Singleholic promises to be the read of the summer when it comes to chick-lit, billed as the “black Bridget Jones” and compared to Sex and the City.
In this debut book from Katherine Bing, we follow Sarah, a 30 year old History teacher living alone in a London flat, as she obsesses over finding a man. She wonders if she should go for suave and cool banker Chibu, sexy but childish rich boy Sam, or perhaps Arthur, the charming barrister.
The book’s vibrant setting Brixton is brought to life in striking detail, from the old lady sitting outside Iceland selling her artwork framed in foil, to the painting of an orgy which hangs in pride of place in the atmospheric SW9 Bar.

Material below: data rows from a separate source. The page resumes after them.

First-principles data

## CsVCl6 in F-43m
HSE06 results
remark: doubtful: two programs disagree under PBEsol
average distance from the Cs site to its 12 nearest neighbors: 3.698 Å

## Ba2PbF6 in Immm, +1.6% biaxial strain in the (010) plane, other dimensions held
SevenNet-l3i5+D3(BJ) (machine-learned potential) results
remark: without LO-TO splitting
highest optical phonon frequency at Γ: 293 1/cm

## CaLa2Zn in P4/mmm, -1.6% biaxial strain in the (100) plane
PBEsol results
density of states N(E) averaged over approximately E_F ± 0.2 eV: 1.087 states/eV per atom
elastic strain energy: 1.656 meV/atom
mean biaxial stress (tension positive): -0.595 GPa

## Hf2Ti2SSe7 in P3m1, +1% biaxial strain in the (0001) plane
rVV10 results
calculated electronic band gap: 0.00 eV

## VRuFe4 in F-43m
AM05 results
remark: doubtful: it includes the strain energy of another functional's geometry
ΔE_f: 0.08 eV/atom

## CaAsH in P2_1/m
r2SCAN results
V/N: 19.1 Å3/atom

## In2AlGaS2Se2 in Pm
rVV10 results
hole effective mass (harmonic mean over directions): 0.212 m_0
arithmetic mean of the Voigt and Reuss shear moduli: 16.11 GPa
Hill-averaged Young's modulus: 41.30 GPa
frequency of the highest optical mode at Γ in the computed cell: 367.9 1/cm
ΔE_mix vs. Pm InGaSSe and Pm InAlSSe: 4.907 meV/atom
polycrystalline Poisson's ratio ν (Hill average): 0.282

## δ-NbNi3, -0.8% biaxial strain in the (010) plane
r2SCAN results
density of states N(E) averaged over approximately E_F ± 0.2 eV: 0.630 states/eV per atom
elastic strain energy: 2.032 meV/atom
mean biaxial stress (tension positive): -3.430 GPa

## zirconium monogermanide in F-43m
HISS+SOC results
calculated electronic band gap: 0.66 eV
experiment: ZrGe (Pnma): band gap 0 eV (metallic, no gap)

## Rb6OPo2 in P-3m1
rev-vdW-DF2 results
calculated minimum direct energy gap: 0.958 eV

## CsN3 in P4/mmm
HSE06+BSE results
lowest direct exciton binding energy: 2.804 eV
E_opt (first bright exciton): 4.316 eV

## In7Sn2 in P-31m, -0.8% biaxial strain in the (11-20) plane
r2SCAN+SOC results
elastic strain energy: 0.592 meV/atom
mean biaxial stress (tension positive): -0.537 GPa

## Li2Al2S3Se in C2
r2SCAN+D3(BJ)-ATM results
remark: doubtful
hole effective mass (harmonic mean over directions): 0.759 m_0

## CrNi5 in Cmmm
OFR2 results
density of states N(E) averaged over approximately E_F ± 0.2 eV: 1.448 states/eV per atom
spin polarization near E_F: 3.14 %
max. atomic spin moment m_s: 2.132 μ_B

## MgHfIrAl in F-43m
SCAN results
hole effective mass (harmonic mean over directions): 0.589 m_0

## FrBrCl in C2/m, at 2 GPa
HSE06 results
calculated minimum direct energy gap: 3.225 eV

## AgAl4 in P-6m2
r2SCAN results
V/N: 16.2 Å3/atom

## TlRbSe in F-43m
rSCAN results
ΔE_f: -0.76 eV/atom

## L12 MnNi3 in Pm-3m, -1.6% biaxial strain in the (001) plane
r2SCAN results
lowest zone-center optical phonon frequency (negative if imaginary): 214.5 1/cm

## MgHgS2 in R-3m, +1% biaxial strain in the (0001) plane, other dimensions held
PBEsol results
remark: without LO-TO splitting
highest optical phonon frequency at Γ: 377 1/cm

## In2BAs2Sb in Imm2
r2SCAN results
lowest zone-center optical phonon frequency (negative if imaginary): 54.94 1/cm
lattice thermal conductivity (κ_xx + κ_yy + κ_zz)/3 at 300 K: 16.43 W m-1 K-1
directionally averaged lattice thermal conductivity at 300 K without isotope scattering: 16.56 W m-1 K-1

## Hg4Si3GeSe4 in Cm
r2SCAN results
remark: doubtful: the cell and its end members may not have kept one structure
ΔE_mix vs. Pmn21 HgGeSe and Pmn21 HgSiSe: -0.241 meV/atom

## Li2InGaTe4 in I-4, at 8 GPa
r2SCAN results
a-axis length: 5.975 Å
c: 11.77 Å
ρ_calc: 5.603 g/cm³
average nearest-neighbour interatomic distance: 2.544 Å
average distance from the Li site to its 4 nearest neighbors: 2.526 Å

## In3ScAl2Sb6 in Pmm2
LDA results
remark: doubtful: it includes the strain energy of another functional's geometry
ΔE_f: -0.17 eV/atom

## MgZrPdGa in F-43m
rev-vdW-DF2 results
density of states N(E) averaged over approximately E_F ± 0.2 eV: 0.412 states/eV per atom
average Fermi velocity: 5.492 10⁵ m/s

## Sc2MoB6 in P6/mmm
PET-OMAD-S (machine-learned potential) results
arithmetic mean of the Voigt and Reuss shear moduli: 201.1 GPa
Hill-averaged Young's modulus: 458.2 GPa
elastic stiffness constant C11: 532.1 GPa
elastic stiffness constant C12: 26.76 GPa
elastic stiffness constant C13: 121.4 GPa
elastic stiffness constant C33: 320.2 GPa

## NaZn2GaO4 in I-42m, +1% biaxial strain in the (110) plane
r2SCAN results
a-axis length: 4.829 Å
c: 8.468 Å
ρ_calc: 4.836 g/cm³
average nearest-neighbour interatomic distance: 1.935 Å
minimum first-shell distance around Zn: 1.988 Å
longest Zn–neighbour distance in the first coordination sphere: 1.994 Å

## tantalum monoxide in R-3m, at 16 GPa
PBEsol results
V/N: 10.3 Å3/atom
experiment: TaO (Fm-3m) at ambient pressure: volume 10.81 Å³/atom (diffraction)

## Hg3Se2Te in P3m1
Stillinger-Weber (force field) results
arithmetic mean of the Voigt and Reuss shear moduli: 16.51 GPa
Hill-averaged Young's modulus: 44.37 GPa
elastic stiffness constant C11: 70.58 GPa
elastic stiffness constant C12: 36.43 GPa
elastic stiffness constant C13: 34.39 GPa
elastic stiffness constant C33: 75.52 GPa

## NiMoO3 in R-3, -1% biaxial strain in the (0001) plane
r2SCAN results
lowest zone-center optical phonon frequency (negative if imaginary): -198.7 1/cm

## SrPt2ZnMg in I-4m2
HSE06 results
density of states N(E) averaged over approximately E_F ± 0.2 eV: 0.306 states/eV per atom

## RbSrCO3F in P-6m2
HSE06+BSE results
lowest direct exciton binding energy: 2.026 eV
refractive index at 589 nm including excitonic effects: 1.613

formula; method; remark; result
BaZnOS(110) (Cmcm)/InSe(0001) (R3m), fit 2; r2SCAN+rVV10; -; "work of separation 0.396 J/m²; shortest distance across 2.61 Å; interface dipole 0.371 eV"
TaC(100) (Fm-3m)/BiOCl(001) (P4/nmm); r2SCAN+rVV10; this method failed a lab check: work of separation; work of separation 0.468 J/m²
AlGaN2(010) (Pmc2_1) [wurtzite (10-10)]/BaBiO3(001) (C2/m); r2SCAN+rVV10; -; "work of separation 1.16 J/m²; shortest distance across 1.94 Å; interface dipole 2.27 eV"
I41/amd NbBO4(110) on R-3c Al2O3(01-12); r2SCAN+rVV10; -; "work of separation 0.768 J/m²; shortest distance across 1.82 Å; interface dipole 1.25 eV"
| Crystal | Space group | System | Method | Remark | ΔE vs. Fm3̄m order [meV per atom] |
|---|---|---|---|---|---|
| ScAgIn2 | P4/mmm | P4/mmm order with 67% unlike pairs | r²SCAN | doubtful: the cells may differ in a second way, such as a distortion that only some of them made, so their differences needn't come from the stated change | -125.1 |
| strontium aluminum niobate (Sr₂AlNbO₆) | P4/mmm | P4/mmm order with 33% unlike pairs | r²SCAN | - | 61.48 |
| Ba₂ZrGeO₆ | P4/mmm | P4/mmm order with 33% unlike pairs | MACE-MPA-0 (machine-learned potential) | - | 50.71 |
| barium magnesium tungstate (Ba₂MgWO₆) | P4/mmm | P4/mmm order with 67% unlike pairs | RPA@r²SCAN | - | 100.8 |
| VRu₂Ga | P4₂/mmc | - | MS0 | - | 85.21 |
| MgSnF6 | P4/mmm | P4/mmm order with 67% unlike pairs | r²SCAN | - | 85.73 |
| LiBa₂PtO₆ | P4/mmm | P4/mmm order with 67% unlike pairs | PET-OMAD-S (machine-learned potential) | - | 168.5 |
| Fe₆AlSnC₂ | P4/mmm | P4/mmm order with 67% unlike pairs | RPA@PBEsol | doubtful: it includes the strain energy of another functional's geometry | -0.023 |
| Na₂ScRuO₆ | P4/mmm | P4/mmm order with 33% unlike pairs | vdW-DF | doubtful: it includes the strain energy of another functional's geometry | 129.5 |
| InFeIr₂ | P4/mmm | P4/mmm order with 67% unlike pairs | r²SCAN | doubtful: it includes the strain energy of another functional's geometry | 37.55 |
| MgPd₂Zn | P4/mmm | P4/mmm order with 33% unlike pairs | SevenNet-0 (machine-learned potential) | - | -13.20 |
| ScCo₂Sn | P4/mmm | P4/mmm order with 67% unlike pairs | HSE06 | doubtful: it includes the strain energy of another functional's geometry | 114.4 |
| magnesium hexafluorozirconate (MgZrF₆) | P4/mmm | P4/mmm order with 33% unlike pairs | HISS | doubtful: it includes the strain energy of another functional's geometry | 294.5 |
| Ir₂ZnAl | Pm3̄m | - | LDA | doubtful: it includes the strain energy of another functional's geometry | -5.259 |
| CrAlF₆ | P4/mmm | P4/mmm order with 67% unlike pairs | LDA+U | doubtful: it includes the strain energy of another functional's geometry | 7.939 |
| Ba₂TlSbO₆ | P4/mmm | P4/mmm order with 33% unlike pairs | vdW-DF3-opt2 | doubtful: it includes the strain energy of another functional's geometry | 52.23 |
| MgZrNi₂ | P4/mmm | P4/mmm order with 33% unlike pairs | vdW-DF2 | doubtful: it includes the strain energy of another functional's geometry | 38.84 |
| Ti2MoRh | Pm-3m | - | LDA | doubtful: it includes the strain energy of another functional's geometry | 6.344 |
| barium iron niobate (Ba₂FeNbO₆) | P4/mmm | P4/mmm order with 33% unlike pairs | PET-OMat-S (machine-learned potential) | - | 30.34 |
| ZrPt₂In | P4₂/mmc | - | r²SCAN+SOC | doubtful: it includes the strain energy of another functional's geometry | 114.0 |
| K₂HfTaO₆ | P4/mmm | P4/mmm order with 67% unlike pairs | SCAN+rVV10 | doubtful: it includes the strain energy of another functional's geometry | 9.385 |
| Ba₂TiSnO₆ | P4/mmm | P4/mmm order with 33% unlike pairs | vdW-DF2 | doubtful: it includes the strain energy of another functional's geometry | 15.72 |
| Ca₆SnSiO₂ | P4/mmm | P4/mmm order with 33% unlike pairs | PET-OMat-S (machine-learned potential) | - | -4.105 |
| ScCu2Zn | P4/mmm | P4/mmm order with 33% unlike pairs | PET-OMAD-S (machine-learned potential) | - | 89.88 |
| Pt₆CuSb | P4/mmm | P4/mmm order with 67% unlike pairs | vdW-DF3-opt1 | doubtful: it includes the strain energy of another functional's geometry | -9.351 |
| strontium aluminum tantalate (Sr₂AlTaO₆) | P4/mmm | P4/mmm order with 67% unlike pairs | PET-OMat-S (machine-learned potential) | - | 46.40 |
| ZrTiCo₂ | P4/mmm | P4/mmm order with 33% unlike pairs | RPA@PBEsol | doubtful: it includes the strain energy of another functional's geometry | 9.436 |
| Ba₆ScPbO₂ | P4/mmm | P4/mmm order with 33% unlike pairs | PET-OMat-S (machine-learned potential) | - | -9.531 |
| Hf₆ZrTiN₂ | P4/mmm | P4/mmm order with 33% unlike pairs | HSE06 | doubtful: it includes the strain energy of another functional's geometry | -9.108 |
| VCo₂Ga | P4/mmm | P4/mmm order with 33% unlike pairs | BEEF-vdW | doubtful: it includes the strain energy of another functional's geometry | 71.03 |
| ZnMoF6 | P4/mmm | P4/mmm order with 33% unlike pairs | PET-OMat-S (machine-learned potential) | - | 173.7 |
Computed values

third transition state in the aqueous cleavage of the Si-O bond of Si(OH)3-OZr(OH)3 (a cluster model of a silicate of Zr) by HF with H3O⁺, 3 further explicit waters, etchant at 1 mol/L, its parts already together, associative path; at this point: Si-O breaks / ωB97M-V/SMD//B3LYP-D4 / Wiberg bond index of the Si–O bond to the leaving group: 0.22 / IAO partial charge of the central Si: 1.95 e / IAO atomic charge on the departing O atom: -0.81 e
second intermediate in the aqueous cleavage of the Si-O bond of SiF3-OSiH3 (a cluster model of SiO2) by water (helped by F⁻), 3 further explicit waters, etchant at 1 mol/L, associative path; at this point: adduct / ωB97M-V/SMD//B3LYP-D4 / Wiberg bond index of the Si–O bond to the leaving group: 0.55 / IAO partial charge of the central Si: 1.97 e / IAO atomic charge on the departing O atom: -1.02 e
first transition state in the aqueous cleavage of the Si-O bond of Si(CH3)(OH)2-OSi(OH)3 (a cluster model of a low-k organosilicate) by HF2⁻, 3 further explicit waters, etchant at 1 mol/L, associative path; at this point: Si-F forms and H transfer / ωB97M-V/SMD//B3LYP-D4 / Wiberg bond index of the Si–O bond to the leaving group: 0.70 / IAO partial charge of the central Si: 1.81 e / IAO atomic charge on the departing O atom: -1.02 e / WBI(Si–F, forming): 0.24
first saddle point along the reaction coordinate for Si–O cleavage by OH⁻ in water (SiO$_{2}$ modeled as a Si(OH)$_{3}$-OSiH$_{3}$ cluster), 1 further explicit water, etchant at 1 mol/L, associative path; at this point: Si-O forms and H transfer / ωB97M-V/SMD//B3LYP-D4 / Wiberg bond index of the Si–O bond to the leaving group: 0.63 / IAO partial charge of the central Si: 1.89 e / IAO atomic charge on the departing O atom: -1.04 e / WBI(Si–O, forming): 0.22
second transition state in the aqueous cleavage of the Si-O bond of Si-OH at a corner of the cage Si4O6, whose other corners bear H (a cluster model of SiO2) by F⁻, 3 further explicit waters, etchant at 1 mol/L, associative path; at this point: Si-O forms / ωB97M-V/SMD//B3LYP-D4 / Wiberg bond index of the Si–O bond to the leaving group: 0.65 / IAO partial charge of the central Si: 1.87 e / IAO atomic charge on the departing O atom: -0.87 e / WBI(Si–O, forming): 0.11
third transition state in the aqueous cleavage of the Si-O bond of Si(OH)2F-OSi(OH)3 (a cluster model of SiO2) by H2O2 (keeping its O-O bond), 3 further explicit waters, etchant at 1 mol/L, associative path; at this point: Si-O breaks / ωB97M-V/SMD//B3LYP-D4 / Wiberg bond index of the Si–O bond to the leaving group: 0.21 / IAO partial charge of the central Si: 1.96 e / IAO atomic charge on the departing O atom: -0.88 e
first intermediate on the reaction path for Si–O cleavage by HF$_{2}$⁻(aq) in SiO$_{2}$ modeled as the Si(OH)F$_{2}$-OSiH$_{3}$ cluster, 3 further explicit waters, etchant at 1 mol/L, associative path; at this point: adduct / ωB97M-V/SMD//B3LYP-D4 / Wiberg bond index of the Si–O bond to the leaving group: 0.65 / IAO partial charge of the central Si: 1.99 e / IAO atomic charge on the departing O atom: -1.01 e
first intermediate in the aqueous cleavage of the Si-O bond of Si(OH)3-OSn(OH)3 (a cluster model of a silicate of Sn) by HF2⁻, 3 further explicit waters, etchant at 1 mol/L, associative path; at this point: adduct / ωB97M-V/SMD//B3LYP-D4 / Wiberg bond index of the Si–O bond to the leaving group: 0.74 / IAO partial charge of the central Si: 1.88 e / IAO atomic charge on the departing O atom: -1.05 e / WBI of the newly formed Si–F bond: 0.42
third intermediate in the aqueous cleavage of the Si-O bond of Si(OSiH3)2(OH)-OSiH3 (a cluster model of SiO2) by NH2O⁻, 3 further explicit waters, etchant at 1 mol/L, associative path; at this point: adduct / ωB97M-V/SMD//B3LYP-D4 / Wiberg bond index of the Si–O bond to the leaving group: 0.53 / IAO partial charge of the central Si: 1.84 e / IAO atomic charge on the departing O atom: -1.02 e
the second intermediate in the aqueous cleavage of the Si-O bond of Si(OSiH3)F2-OSiH3 (a cluster model of SiO2) by F⁻, 3 further explicit waters, etchant at 1 mol/L, associative path; at this point: adduct / ωB97M-V/SMD//B3LYP-D4 / Wiberg bond index of the Si–O bond to the leaving group: 0.60 / IAO partial charge of the central Si: 1.93 e / IAO atomic charge on the departing O atom: -1.03 e
first transition state in the aqueous cleavage of the Si-O bond of Si(OH)3-OSi(OH)3 (a cluster model of SiO2) by HF with acetic acid, 3 further explicit waters, etchant at 1 mol/L, its parts already together, associative path; at this point: Si-F forms / ωB97M-V/SMD//B3LYP-D4 / Wiberg bond index of the Si–O bond to the leaving group: 0.69 / IAO partial charge of the central Si: 1.92 e / IAO atomic charge on the departing O atom: -1.01 e / WBI(Si–F, forming): 0.19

There are some hilarious incidents, from a disastrous blind date involving the discovery that the fit internet hottie is actually nearly twice Sarah’s age, to a conversation which exposes Sarah as never going to the gym, to one possible suitor who, as it happens, belongs to the same gym as her.
Neurotic control freak Sarah is likeable and funny, with thoughts that many women will relate to. She is of mixed heritage, and race is something that is discussed openly in the book.
Bing is no doubt trying to expose stereotypes in her writing, but some may argue that in doing so, these very stereotypes are being reinforced.
Whatever your view, there is no doubt that Singleholic is an increasingly rare example of chick-lit that is a real page turner; genuinely touching and well written. I wouldn’t be surprised if it’s made into a film in the future.